*Document extract*
== Segment start ==

Good suggestions (the one above and the one at the end of this message),
can you please put those in a formal patch?

Thanks,

- Arnaldo

> > +Uses the same syntax as --event, it will just not be recorded, serving only to
> > +switch the perf.data file as soon as the --switch-output event is processed by
> > +a separate sideband thread.
> > +
> > +This sideband thread is also used to other purposes, like processing the
> > +PERF_RECORD_BPF_EVENT records as they happen, asking the kernel for extra BPF
> > +information, etc.
> > +
> > --switch-max-files=N::
> >
> > When rotating perf.data with --switch-output, only keep N files.
> > diff --git a/tools/perf/builtin-record.c b/tools/perf/builtin-record.c
> > index ed2244847400..7a6a89972691 100644
> > --- a/tools/perf/builtin-record.c
> > +++ b/tools/perf/builtin-record.c
> > @@ -87,7 +87,9 @@ struct record {
> > struct evlist *evlist;
> > struct perf_session *session;
> > struct evlist *sb_evlist;
> > + pthread_t thread_id;
> > int realtime_prio;
> > + bool switch_output_event_set;
> > bool no_buildid;
> > bool no_buildid_set;
> > bool no_buildid_cache;
> > @@ -1436,6 +1438,13 @@ static int record__synthesize(struct record *rec, bool tail)
> > return err;
> > }
> >
> > +static int record__process_signal_event(union perf_event *event __maybe_unused, void *data)
> > +{
> > + struct record *rec = data;
> > + pthread_kill(rec->thread_id, SIGUSR2);
> > + return 0;
> > +}
> > +
> > static int __cmd_record(struct record *rec, int argc, const char **argv)

== Segment end ==

In the perf patch message above, which signal does the function record__process_signal_event pass to pthread_kill?

*Provided records*
== Segment start ==

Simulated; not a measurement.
{"formula": "NaCaBeCl5", "space_group": "C2/c", "property": "electric field gradients and quadrupole couplings", "method": {"name": "r²SCAN+rVV10", "program": "dft", "known_error": "In our tests on 74 crystals, 83 quadrupole couplings of various elements lay typically 10% from the measured ones, and within 25% four times in five, though small ones can be far off."}, "notes": ["The gradients are for atoms at rest. Vzz is the tensor's principal value of largest size. A coupling is the size of eQVzz/h, for the isotope's tabulated quadrupole moment Q (Stone, IAEA, INDC(NDS)-0833, 2021). A site's number counts its element's sites in the structure's order.", "The remaining notes are on the crystal's structure and ground state.", "The gap of a halide in r²SCAN+rVV10 is typically 25 to 35% too narrow, by our tests."], "caution": "Some of these results are doubtful; see the notes after them.", "structure": {"cell": {"a": 8.467, "b": 10.822, "c": 9.377, "beta": 113.74}, "sites": [["Na", "4e", 0, 0.3566, 0.25], ["Ca", "4a", 0, 0, 0], ["Be", "4e", 0, 0.6807, 0.25], ["Cl", "4e", 0, 0.1094, 0.25], ["Cl", "8f", 0.1343, 0.2131, 0.6594], ["Cl", "8f", 0.1589, 0.432, 0.9242]], "relaxed_in": "r²SCAN+rVV10", "starting_structure": "a calculated one from the Alexandria database"}, "values": {"sites": {"Na": {"Vzz_1e21_V_per_m2": -1.15, "asymmetry": 0.8, "isotope": "23Na", "quadrupole_coupling_size_MHz": 2.88, "highest_NQR_line_MHz": 1.59}, "Ca": {"Vzz_1e21_V_per_m2": -2.42, "asymmetry": 0.53, "isotope": "43Ca", "quadrupole_coupling_size_MHz": 2.39, "highest_NQR_line_MHz": 0.497}, "Be": {"Vzz_1e21_V_per_m2": 0.032, "asymmetry": 0.07, "isotope": "9Be", "quadrupole_coupling_size_MHz": 0.041, "highest_NQR_line_MHz": 0.021}, "Cl1": {"Vzz_1e21_V_per_m2": -3.92, "asymmetry": 0.48, "Vzz_axis": "at 89° to its shortest bond (to Ca)", "isotope": "35Cl", "quadrupole_coupling_size_MHz": 7.74, "highest_NQR_line_MHz": 4.02}, "Cl2": {"Vzz_1e21_V_per_m2": 9.59, "asymmetry": 0.28, "Vzz_axis": "towards a neighbouring Be", "isotope": "35Cl", "quadrupole_coupling_size_MHz": 18.9, "highest_NQR_line_MHz": 9.6}, "Cl3": {"Vzz_1e21_V_per_m2": 8.68, "asymmetry": 0.12, "Vzz_axis": "towards a neighbouring Be", "isotope": "35Cl", "quadrupole_coupling_size_MHz": 17.1, "highest_NQR_line_MHz": 8.59}}}, "ground_state": {"method": "r²SCAN+rVV10", "program": "dft", "energy_above_hull_meV_per_atom": 39, "magnetic_order": "none"}, "notes_on_the_results": {"notes": ["By Löwdin's projections, Cl1's p orbital along the axis of Vzz holds 1.90 electrons, and the two across it 1.85 each on average; Cl2's p orbital along the axis of Vzz holds 1.71 electrons, and the two across it 1.89 each on average; Cl3's p orbital along the axis of Vzz holds 1.71 electrons, and the two across it 1.89 each on average. These counts move charge from anions to cations, so they compare only between sites with like neighbours, and to about 0.03 electron. In our tests an imbalance of under 0.2 electron followed the gradient poorly.", "Where the asymmetry is near 1, Vzz's sign and axis say little."]}, "run_times": {"this_property": ["r²SCAN+rVV10 single point with electric field gradients (16 atoms, 96 k-points): 9 s on 16 vCPUs (Intel Xeon).", "r²SCAN+rVV10 single point (16 atoms, 96 k-points): 9 s on 16 vCPUs (Intel Xeon).", "Together these used 4.8 vCPU-minutes."]}}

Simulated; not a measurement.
{"formula": "MgPdIn3", "space_group": "P2_1/c", "property": "plasma frequency and Fermi velocity", "method": {"name": "r²SCAN", "program": "The DFT code and BoltzTraP2 26.3.1", "known_error": "In our tests on 28 metals, its plasma frequencies missed the measured ones by 13% in the median and were mostly too high, most of all in the magnets Fe and FeSn, at 1.7 and 2.6 times the measured."}, "notes": ["BoltzTraP2 interpolated the bands from 7775 irreducible k-points. The sums over the Fermi surface are at 300 K, without spin–orbit coupling. The plasma frequency is Drude's, unscreened. All electrons are taken to have one mean free path λ, which isn't calculated. Correlations that make electrons heavier are left out."], "structure": {"cell": {"a": 7.977, "b": 5.822, "c": 9.435, "beta": 105.68}, "sites": [["Mg", "4e", 0.1263, 0.2487, 0.1562], ["Pd", "4e", 0.1958, 0.0055, 0.9207], ["In", "4e", 0.1264, 0.7482, 0.1559], ["In", "4e", 0.3061, 0.0099, 0.4495], ["In", "4e", 0.4939, 0.5021, 0.6698]], "relaxed_in": "r²SCAN", "starting_structure": "a calculated one from the Alexandria database"}, "values": {"plasma_frequency_eV": 5.92, "rms_fermi_velocity_1e5_m_per_s": 8.88, "resistivity_times_mean_free_path_1e-16_ohm_m2": 13.3, "lowest_plasma_frequency_eV": 5.54, "highest_plasma_frequency_eV": 6.24, "resistivity_times_mean_free_path_along_best_axis_1e-16_ohm_m2": 12.0, "resistivity_times_mean_free_path_along_worst_axis_1e-16_ohm_m2": 14.9}, "ground_state": {"method": "r²SCAN", "program": "dft", "energy_above_hull_meV_per_atom": 27, "magnetic_order": "none"}, "notes_on_the_results": {"notes": ["The plasma frequency is 6.24 eV at 20° from a, 5.96 at 20° from the normal to the ab plane and 5.54 along b, with a root mean square of 5.92. On their own k-mesh, these sums have 0.36 states per eV and atom at the Fermi level.", "The resistivity times λ is 12.0 × 10⁻¹⁶ Ω m² at 20° from [10−1], 13.2 at 10° from [101] and 14.9 along b, with a harmonic mean of 13.3."]}, "run_times": {"this_property": ["r²SCAN single point with band energies, 20 runs (20 atoms, 120 k-points): from 23 s (bands at 55 k-points) to 4.2 min (bands at 972 k-points) on 16 vCPUs (Intel Xeon), summing to 49 min.", "BoltzTraP2, band interpolation and Boltzmann transport, 5 runs (20 atoms, 10 bands): from 6 s (55 irreducible k-points) to 45 s (2,745 irreducible k-points) on 4 vCPUs (AMD EPYC), summing to 83 s.", "BoltzTraP2, band interpolation and Boltzmann transport (20 atoms, 10 bands, 7,775 irreducible k-points): 3.2 min on 32 vCPUs (AMD EPYC).", "Together these used 15 vCPU-hours."]}}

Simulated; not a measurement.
{"formula": "BaV2SiO8", "space_group": "C2/m", "property": "Bader charges", "method": {"name": "r²SCAN, with Bader's analysis of the density", "program": "our DFT code", "known_error": "In our tests on over 100 crystals, our DFT code's and VASP's mean charges of an element differed by 0.01 e in the median, and by about 0.3 e at most, in perchlorates, where our DFT code's match a calculation with all the electrons."}, "notes": ["Sites are numbered by element in the order of the structure's list, and are given only where an element's atoms differ by 0.05 e or more.", "A Bader charge is not an oxidation state: in a salt it's usually smaller, and in an alloy it also counts how the atoms share the space.", "Our own script averages the atoms' charges, and gives any maximum of the density on a bond between two like atoms of a non-metal or metalloid to those atoms.", "The remaining notes are on the crystal's structure and ground state.", "In our tests on thirteen oxides of pentavalent V, the gap in r²SCAN was from 13% narrower than the measured one to 30% wider, and more often wider."], "values": {"mean_charges_e": {"Ba": 1.7, "V": 2.28, "Si": 3.35, "O": -1.2}, "charges_of_unlike_sites_e": {"O1": -1.19, "O2": -1.04, "O3": -1.29}, "mean_basin_volumes_Å3": {"Ba": 25.0, "V": 7.6, "Si": 2.5, "O": 15.5}}, "structure": {"cell": {"a": 8.482, "b": 5.352, "c": 7.475, "beta": 93.79}, "sites": [["Ba", "2a", 0, 0, 0], ["V", "4i", 0.3666, 0, 0.6966], ["Si", "2c", 0, 0, 0.5], ["O", "4i", 0.2053, 0, 0.5529], ["O", "4i", 0.3201, 0, 0.9088], ["O", "8j", 0.0219, 0.2308, 0.332]], "relaxed_in": "r²SCAN", "starting_structure": "a calculated one from the Open Quantum Materials Database"}, "ground_state": {"method": "r²SCAN", "program": "our DFT code", "energy_above_hull_meV_per_atom": 35, "magnetic_order": "none"}, "run_times": {"this_property": ["Our DFT code, r²SCAN single point with Bader charges (12 atoms, 240 k-points): 17 s on 4 vCPUs (AMD EPYC)."]}}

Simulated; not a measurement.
{"formula": "KSrHgSb", "space_group": "F-43m", "property": "band gap", "method": {"name": "HSE06, without phonons or spin–orbit coupling, but for the values that name the coupling", "program": "dft", "known_error": "In our tests on 150 semiconductors to which it gave 1 to 4 eV, HSE06 missed the measured gap by 0.3 eV on average, and was up to about 1 eV too narrow in ionic ones."}, "notes": ["The change that spin–orbit coupling makes to the gap is from HSE06 made self-consistent with it.", "In our tests on 16 gaps under 4 eV, HSE06 with the coupling was 0.2 eV narrower than measured on average, and it can be 1 eV narrower in an ionic crystal."], "values": {"band_gap_eV": 1.37, "gap_type": "direct", "valence_top_at": "L", "conduction_bottom_at": "L", "least_direct_gap_eV": 1.37, "band_gap_with_spin_orbit_eV": 1.0, "least_direct_gap_with_spin_orbit_eV": 1.0}, "structure": {"cell": {"a": 8.031}, "sites": [["K", "4a", 0, 0, 0], ["Sr", "4b", 0.5, 0.5, 0.5], ["Hg", "4c", 0.25, 0.25, 0.25], ["Sb", "4d", 0.75, 0.75, 0.75]], "relaxed_in": "r²SCAN+rVV10", "starting_structure": "a calculated one from the Alexandria database"}, "ground_state": {"method": "r²SCAN+rVV10", "program": "dft", "energy_above_hull_meV_per_atom": 11, "band_gap_eV": 1.22, "band_gap_with_spin_orbit_eV": 0.86, "magnetic_order": "none"}, "run_times": {"this_property": ["HSE06 single point with band energies, 2 runs (4 atoms): 12 s (3×3×3 k-mesh, bands at 3 k-points) and 18 s (5×5×5 k-mesh, bands at 5 k-points) on 16 vCPUs (Intel Xeon).", "HSE06+SOC single point with band energies (4 atoms, 3×3×3 k-mesh, bands at 3 k-points): 44 s on 16 vCPUs (Intel Xeon).", "Together these used 20 vCPU-minutes."]}}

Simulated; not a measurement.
{"formula": "Sc5Co4Ru", "space_group": "P4/mmm", "property": "plasma frequency and Fermi velocity", "method": {"name": "r²SCAN", "program": "The DFT code and BoltzTraP2 26.3.1", "known_error": "In our tests on 28 metals, its plasma frequencies missed the measured ones by 13% in the median and were mostly too high, most of all in the magnets Fe and FeSn, at 1.7 and 2.6 times the measured."}, "notes": ["BoltzTraP2 interpolated the bands from 840 irreducible k-points. The sums over the Fermi surface are at 300 K, without spin–orbit coupling. The plasma frequency is Drude's, unscreened. All electrons are taken to have one mean free path λ, which isn't calculated. Correlations that make electrons heavier are left out.", "These are the figures of the magnetic order that is given, and can change much with that order.", "The remaining notes are on the crystal's structure and ground state.", "r²SCAN puts the magnetic metals Cr, Fe and Co too low in energy beside many of their compounds, so one that has been made can seem unstable, most of all where that element is among its competing phases.", "r²SCAN can give a metal moments that are too large, or that the real one lacks, and can choose the wrong order."], "structure": {"cell": {"a": 3.176, "c": 15.552}, "sites": [["Sc", "1a", 0, 0, 0], ["Sc", "2g", 0, 0, 0.199], ["Sc", "2g", 0, 0, 0.3988], ["Co", "2h", 0.5, 0.5, 0.0985], ["Co", "2h", 0.5, 0.5, 0.2955], ["Ru", "1d", 0.5, 0.5, 0.5]], "relaxed_in": "r²SCAN", "starting_structure": "a calculated one from the Alexandria database"}, "values": {"plasma_frequency_eV": 2.9, "rms_fermi_velocity_1e5_m_per_s": 4.12, "resistivity_times_mean_free_path_1e-16_ohm_m2": 26.3, "lowest_plasma_frequency_eV": 2.23, "highest_plasma_frequency_eV": 3.19, "resistivity_times_mean_free_path_along_best_axis_1e-16_ohm_m2": 22.6, "resistivity_times_mean_free_path_along_worst_axis_1e-16_ohm_m2": 38.6}, "ground_state": {"method": "r²SCAN", "program": "dft", "energy_above_hull_meV_per_atom": 3, "magnetic_order": "antiferromagnetic"}, "notes_on_the_results": {"notes": ["The plasma frequency is 3.19 eV in the ab plane and 2.23 along c, with a root mean square of 2.90. On their own k-mesh, these sums have 0.30 states per eV and atom at the Fermi level.", "The resistivity times λ is 22.6 × 10⁻¹⁶ Ω m² in the ab plane and 38.6 along c, with a harmonic mean of 26.3."]}, "run_times": {"this_property": ["r²SCAN single point with band energies, 8 runs (10 atoms, 576 k-points, spin-polarised): from 26 s (bands at 63 k-points) to 56 s (bands at 320 k-points) on 16 vCPUs (AMD EPYC), summing to 5.8 min.", "BoltzTraP2, band interpolation and Boltzmann transport, 4 runs (10 atoms, 12 bands): from 4 s (63 irreducible k-points) to 13 s (840 irreducible k-points) on 4 vCPUs (AMD EPYC), summing to 29 s.", "Together these used 95 vCPU-minutes."]}}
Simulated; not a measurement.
{"formula": "Zr2InN", "space_group": "R-3m", "property": "surface energy and work function", "of": {"face": "(1 0 -1 4)", "termination": "Zr, with InN at 0.28 Å beneath it as cut"}, "method": {"name": "r²SCAN on a slab", "program": "dft", "known_error": "In our r²SCAN tests, work functions were 0.2 eV too low on average and up to 0.7 (37 faces of 16 crystals), and five elements' mean surface energies within 21% of measurement; compounds' are untested."}, "notes": ["The surface stress is rough: in our test on one face of a metal, it went from 0.8 to 1.9 N/m with the mesh and the thickness.", "The cut breaks 21.8 Zr–Zr (3.15 to 3.28 Å), 7.3 In–In (3.28 Å), 7.3 Zr–In (3.13 Å) and 7.3 Zr–N (2.27 Å) bonds per nm², for the two new faces together.", "The slab is bare and stoichiometric. A learned potential (PET-OMat) chose its cut and starting positions, from which r²SCAN relaxed it. A reconstruction may have been missed, and no other thickness was tried."], "caution": "The crystal's structure or ground state is in some doubt; see the notes after the results.", "values": {"surface_energy_J_per_m2": 1.26, "work_function_eV": 3.53, "tensile_surface_stress_averaged_over_directions_N_per_m": 2.5, "outer_atoms_move_out_from_slab_middle_A": {"Zr": -0.13}}, "structure": {"cell": {"a": 3.283, "c": 22.471}, "sites": [["Zr", "6c", 0, 0, 0.2226], ["In", "3a", 0, 0, 0], ["N", "3b", 0, 0, 0.5]], "relaxed_in": "r²SCAN", "starting_structure": "a calculated one from the Alexandria database", "slab": {"atoms": 24, "thickness_A": 15.2, "surface_cell": {"a": 3.28, "b": 8.39, "gamma": 90.0}}}, "ground_state": {"method": "r²SCAN", "program": "dft", "energy_above_hull_meV_per_atom": 37, "magnetic_order": "none"}, "notes_on_the_results": {"notes": ["The remaining notes are on the crystal's structure and ground state.", "The crystal lies 37 meV per atom above another structure of this formula, one from the Materials Project in space group P6_3/mmc."]}, "run_times": {"this_property": ["The learned potential PET-OMat, first guess at the structure, which DFT may not use (4 atoms): 10 s on 4 vCPUs (AMD EPYC).", "The learned potential PET-OMat, screening and relaxations of candidate slabs, 3 runs (at most 112 atoms): from 19 s (1 face) to 1.9 min (13 faces) on 16 vCPUs (AMD EPYC), summing to 2.8 min.", "r²SCAN relaxation in a fixed cell, 3 runs (cell with vacuum): from 35 s (24 atoms, 55 k-points, 7 steps) to 77 s (24 atoms, 55 k-points, 6 steps) on 16 vCPUs (AMD EPYC), summing to 3.0 min.", "r²SCAN relaxation in a fixed cell (8 atoms, 121 k-points, cell with vacuum, 4 steps): 8 s on 4 vCPUs (AMD EPYC).", "r²SCAN single point, 4 runs: from 26 s (8 atoms, 1,449 k-points) to 81 s (48 atoms, 63 k-points, cell with vacuum) on 16 vCPUs (AMD EPYC), summing to 3.6 min.", "r²SCAN single point, 4 runs: from 19 s (8 atoms, 289 k-points, cell with vacuum) to 62 s (4 atoms, 3,094 k-points) on 4 vCPUs (AMD EPYC), summing to 2.8 min.", "Together these used 2.7 vCPU-hours.", "These runs were for 4 cuts of its faces together."]}}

== Segment end ==

*Exercise solution*
SIGUSR2